|
INTRODUCTION
The
innocent traveller could be forgiven for assuming that Trieste and
the adjoining Italian provinces of Gorizia and Udine are totally
Italian in language and culture.
But as you leave the centre of Trieste and
Gorizia towns behind, you are entering another linguistic universe -
the hidden world of Slovene Trieste, buried under an absence of
linguistic markers, though nowadays with a few bilingual signs to
indicate that another people live here too. The entire north-east
frontier of Italy is home to some 100,000 Slovenes out of a total
Italian population of some 500,000. They are not a people that have
flooded across the frontiers from Slovenia proper, it is rather that
the frontiers have marooned them in an Italy that does not want to
admit their existence and has often tried to wipw out their
community.
In Trieste province, the 49,000 Slovenes (out
of an overall population of 300,000) have an unbroken tradition of
settlement going back over more than a thousand years, whereas the
Italians are much more recent arrivals.
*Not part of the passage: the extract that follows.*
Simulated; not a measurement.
{"formula": "SrCa2SnSe4", "space_group": "P2/m", "property": "large polarons", "method": {"name": "r²SCAN+rVV10, by Fröhlich's model and Feynman's solution of it, from the band masses, the Born charges and the vibrations at Γ, with the response to a field in r²SCAN", "program": "dft", "known_error": "In our tests on six simple semiconductors and halides, the electrons' coupling lay within 20% of the value that follows from measurements in five (listed by Devreese, arXiv:cond-mat/0004497) and was half of it in CuCl (whose measured phonon we took from memory), and holes, edges of d or f bands and compounds of Pb, Bi or Po weren't tested."}, "notes": ["Spin–orbit coupling is left out. Where an edge is made of the levels of Sn or Se, other than s levels, it can change that carrier's mass severalfold, and the other values change with the mass.", "Masses are in electron masses, at the polar phonons' energy from each band edge, and α is the Fröhlich coupling. The model leaves out short-range forces, which can trap a carrier whatever its α.", "Here k is in the reciprocal vectors of the cell that is given.", "The remaining notes are on the crystal's structure and ground state.", "The gap in r²SCAN+rVV10 is typically 20 to 30% too narrow, by our tests."], "caution": "Some of these results are doubtful; see the notes after them.", "values": {"electron_frohlich_coupling": null, "electron_polaron_binding_meV": null, "electron_polaron_mass_m_e": null, "hole_frohlich_coupling": 2.64, "hole_polaron_binding_meV": 59, "hole_polaron_mass_m_e": 1.3, "mean_longitudinal_polar_phonon_meV": 21}, "structure": {"cell": {"a": 7.366, "b": 4.256, "c": 7.42, "beta": 109.37}, "sites": [["Sr", "1a", 0, 0, 0], ["Ca", "1f", 0, 0.5, 0.5], ["Ca", "1g", 0.5, 0, 0.5], ["Sn", "1e", 0.5, 0.5, 0], ["Se", "2m", 0.2496, 0, 0.7401], ["Se", "2n", 0.2567, 0.5, 0.2617]], "relaxed_in": "r²SCAN+rVV10", "starting_structure": "a calculated one from the Alexandria database"}, "ground_state": {"method": "r²SCAN+rVV10", "program": "dft", "energy_above_hull_meV_per_atom": 42, "magnetic_order": "none"}, "notes_on_the_results": {"notes": ["ε∞ is 6.64 and ε₀ is 27.2, and 1/ε∞ − 1/ε₀, as a mean over directions, is 0.112. The longitudinal polar modes that screen most lie between 11 and 31 meV.", "Electrons, at the zone-boundary point k = (0.5, 0, 0): the conductivity mass is 0.32, and α uses ⟨√m⟩² = 0.35. Summed over the polar modes, α is 1.70, and with a mean phonon of 22 meV the length √(ħ/2mω) is 22.3 Å. The polaron is bound by 37.8 meV, and its mass is 0.46. With the band's anisotropy, the coupling is taken to add to the polaron's mass as α = 1.96 would in a round band. By direction and band, the masses run from about 0.20 to 1.0 or more, so one mass stands for them only roughly. None of these numbers for the electrons counts as a value, since in r²SCAN+rVV10 another valley at Γ, or a flat stretch of the band, lies within 0.05 eV of their edge, and the model leaves that out.", "Holes, at the zone-boundary point k = (0, 0, 0.5): the conductivity mass is 0.67, and α uses ⟨√m⟩² = 0.82. Summed over the polar modes, α is 2.64, and with a mean phonon of 21 meV the length √(ħ/2mω) is 14.8 Å. The polaron is bound by 58.6 meV, and its mass is 1.3. With the band's anisotropy, the coupling is taken to add to the polaron's mass as α = 3.23 would in a round band. By direction and band, the masses run from about 0.32 to 2.7 or more, so one mass stands for them only roughly."]}, "run_times": {"this_property": ["r²SCAN+rVV10 finite-difference Γ-point phonons with their ground state (8 atoms, 80 k-points): 97 s on 16 vCPUs (Intel Xeon).", "r²SCAN DFPT permittivity and Born charges with their ground state (8 atoms, 80 k-points, further k-points of its own for the field's response): 57 s on 16 vCPUs (AMD EPYC).", "r²SCAN+rVV10 single point with band energies, 2 runs (8 atoms, 48 k-points, bands at 105 k-points): 5 to 6 s each on 16 vCPUs (AMD EPYC).", "r²SCAN+rVV10 single point with band energies, 4 runs (8 atoms, 48 k-points): from 6 s (bands at 16 k-points) to 16 s (bands at 35 k-points) on 4 vCPUs, summing to 45 s.", "Together these used 47 vCPU-minutes."]}}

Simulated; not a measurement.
{"formula": "Ca2CoSi2O7", "space_group": "P-42_1m", "property": "surface energy and band edges", "of": {"face": "(1 1 0)", "terminations": ["SiO, with 2 O at 0.62 Å beneath it as cut", "Ca, with 2 O at 0.59 Å beneath it as cut"]}, "method": {"name": "r²SCAN+U (U = 2.3 eV on Co) on a slab, with HSE06 for the band edges that are marked so", "program": "dft", "known_error": "Magnets with a gap are untested, and on ten faces of other crystals ionisation energies were on average 0.8 eV too low in r²SCAN and 0.4 eV off in HSE06, and up to 1.7 and 1.1 too low. No slab in those tests had a U."}, "notes": ["Those differ slightly, which adds to the error of any difference between the runs, and can by itself fail a check.", "The slab was started in the crystal's magnetic order, and no other was tried at the face.", "The band edges are the crystal's own, and leave out the face's states in the gap, which either side may hold.", "The moments are sizes, for each element's outermost atoms, however deep those lie. Each is within a sphere whose radius is about 0.4 of its atom's shortest bond, so a change in that bond at the face changes the value by that alone.", "The cut isn't flat, but goes round some atoms.", "The cut breaks 12.6 Ca–O (2.39 to 2.75 Å), 3.6 Co–O (1.95 Å) and 1.8 Si–O (1.66 Å) bonds per nm², for the two new faces together.", "The slab's two sides differ, so its energy and stress are their means, and any pair of numbers is in the order of the terminations.", "In the slab's middle, the orbitals that have a U started from the crystal's own filling. Near its faces they went on from a thinner slab's, which had started from that too. The free atoms were slightly shaken. The outer ions' other fillings weren't searched, and one may lie lower.", "The slab is bare and stoichiometric. A learned potential (PET-OMat) chose its cut and starting positions, from which r²SCAN+U relaxed it, with its middle held. A reconstruction may have been missed.", "The remaining notes are on the crystal's structure and ground state.", "In our tests on oxides, the gap in r²SCAN with a U missed measured ones by 0.5 eV on average, and was about as often too wide as too narrow.", "r²SCAN+U can choose the wrong magnetic order, or give one to a crystal that really has none."], "caution": "Some of these results are doubtful; see the notes after them.", "structure": {"cell": {"a": 7.832, "c": 5.004}, "sites": [["Ca", "4e", 0.1692, 0.6692, 0.4992], ["Co", "2a", 0, 0, 0], ["Si", "4e", 0.3592, 0.8592, 0.0699], ["O", "2c", 0, 0.5, 0.8149], ["O", "4e", 0.3571, 0.8571, 0.7507], ["O", "8f", 0.0817, 0.1863, 0.7755]], "relaxed_in": "r²SCAN+U (U = 2.3 eV on Co)", "starting_structure": "a calculated one from the Materials Project", "slab": {"atoms": 72, "thickness_A": 16.6, "surface_cell": {"a": 5.0, "b": 11.08, "gamma": 90.0}}}, "values": {"mean_surface_energy_J_per_m2": 1.24, "ionisation_energy_eV": [5.34, 5.15], "electron_affinity_eV": [1.67, 1.48], "ionisation_energy_hse06_eV": [5.76, 5.64], "electron_affinity_hse06_eV": [1.29, 1.16], "filled_surface_states_above_valence_top_eV": 0.17, "empty_surface_states_below_conduction_bottom_eV": 0.97, "mean_tensile_surface_stress_averaged_over_directions_N_per_m": -0.2, "outer_atoms_move_out_from_slab_middle_A": [{"Si": -0.24, "O": -0.18}, {"Ca": -0.52}], "moment_within_spheres_of_topmost_atoms_μB": [{"Co": 2.39}, {"Co": 2.49}], "their_moment_within_spheres_in_the_crystal_μB": [{"Co": 2.5}, {"Co": 2.5}]}, "ground_state": {"method": "r²SCAN+U", "program": "dft", "energy_above_hull_meV_per_atom": 15, "magnetic_order": "antiferromagnetic"}, "notes_on_the_results": {"notes": ["In HSE06 the crystal and the slab may have their open shells in different states, so its band edges are less sure.", "The surface stress isn't converged with thickness: a thinner slab gives 0.0 N/m.", "Another cut of this face gives 1.16 J/m²."]}, "run_times": {"this_property": ["The learned potential PET-OMat, first guess at the structure, which DFT may not use (24 atoms): 10 s on 4 vCPUs (Intel Xeon).", "The learned potential PET-OMat, screening and relaxations of candidate slabs, 4 runs: from 4.5 min (at most 96 atoms, 1 face) to 11 min (at most 96 atoms, 8 faces) on 16 vCPUs, summing to 28 min.", "r²SCAN+U relaxation in a fixed cell, 10 runs (spin-polarised): from 31 s (24 atoms, 40 k-points, 6 steps) to 8.3 min (72 atoms, 6 k-points, cell with vacuum, 19 steps) on 16 vCPUs (AMD EPYC), summing to 31 min.", "r²SCAN+U single point, 3 runs (24 atoms, spin-polarised): from 51 s (40 k-points) to 58 s (48 k-points) on 4 vCPUs (AMD EPYC), summing to 2.7 min.", "r²SCAN+U single point, 12 runs (spin-polarised): from 32 s (48 atoms, 6 k-points, cell with vacuum) to 2.8 min (144 atoms, 4 k-points, cell with vacuum) on 16 vCPUs (AMD EPYC), summing to 16 min.", "r²SCAN+U single point with band energies, 3 runs (spin-polarised, cell with vacuum): from 2.8 min (72 atoms, 8 k-points, bands at 22 k-points) to 8.4 min (144 atoms, 4 k-points, bands at 14 k-points) on 16 vCPUs (AMD EPYC), summing to 16 min.", "r²SCAN+U single point with band energies, 2 runs (24 atoms, bands at 1 k-point, spin-polarised): 20 s (16 k-points) and 29 s (36 k-points) on 4 vCPUs (AMD EPYC).", "HSE06 single point (24 atoms, 16 k-points, spin-polarised): 34 s on 16 vCPUs (AMD EPYC).", "HSE06 single point, 2 runs (48 atoms, 6 k-points, spin-polarised, cell with vacuum): 79 min to 2.7 h each on 16 vCPUs (AMD EPYC).", "r²SCAN+U relaxation in a fixed cell, with its SCF unconverged (96 atoms, 4 k-points, spin-polarised, cell with vacuum): 17 min on 16 vCPUs (AMD EPYC).", "r²SCAN+U relaxation in a fixed cell (96 atoms, 4 k-points, spin-polarised, cell with vacuum, 6 steps): 57 min on 32 vCPUs (AMD EPYC).", "HSE06 single point, unfinished (96 atoms, 4 k-points, spin-polarised, cell with vacuum): 5.0 h on 32 vCPUs (AMD EPYC).", "Together these used 284 vCPU-hours.", "These runs were for 4 cuts of its faces together."]}}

In Udine province this
minority has few community rights, in Gorizia the situation is
somewhat better, and in Trieste there is more than a hint of ethnic
cleansing and mutual hatred, exploited politically by Right Wing
political parties and the Italian Foreign Ministry in advancing its
Balkan policies. In all three provinces the Italian authorities and
large segments of the Italian community play down or deny their
existence in various ways, referring to the Slovenes as "a
people without a past" in spite of their long history.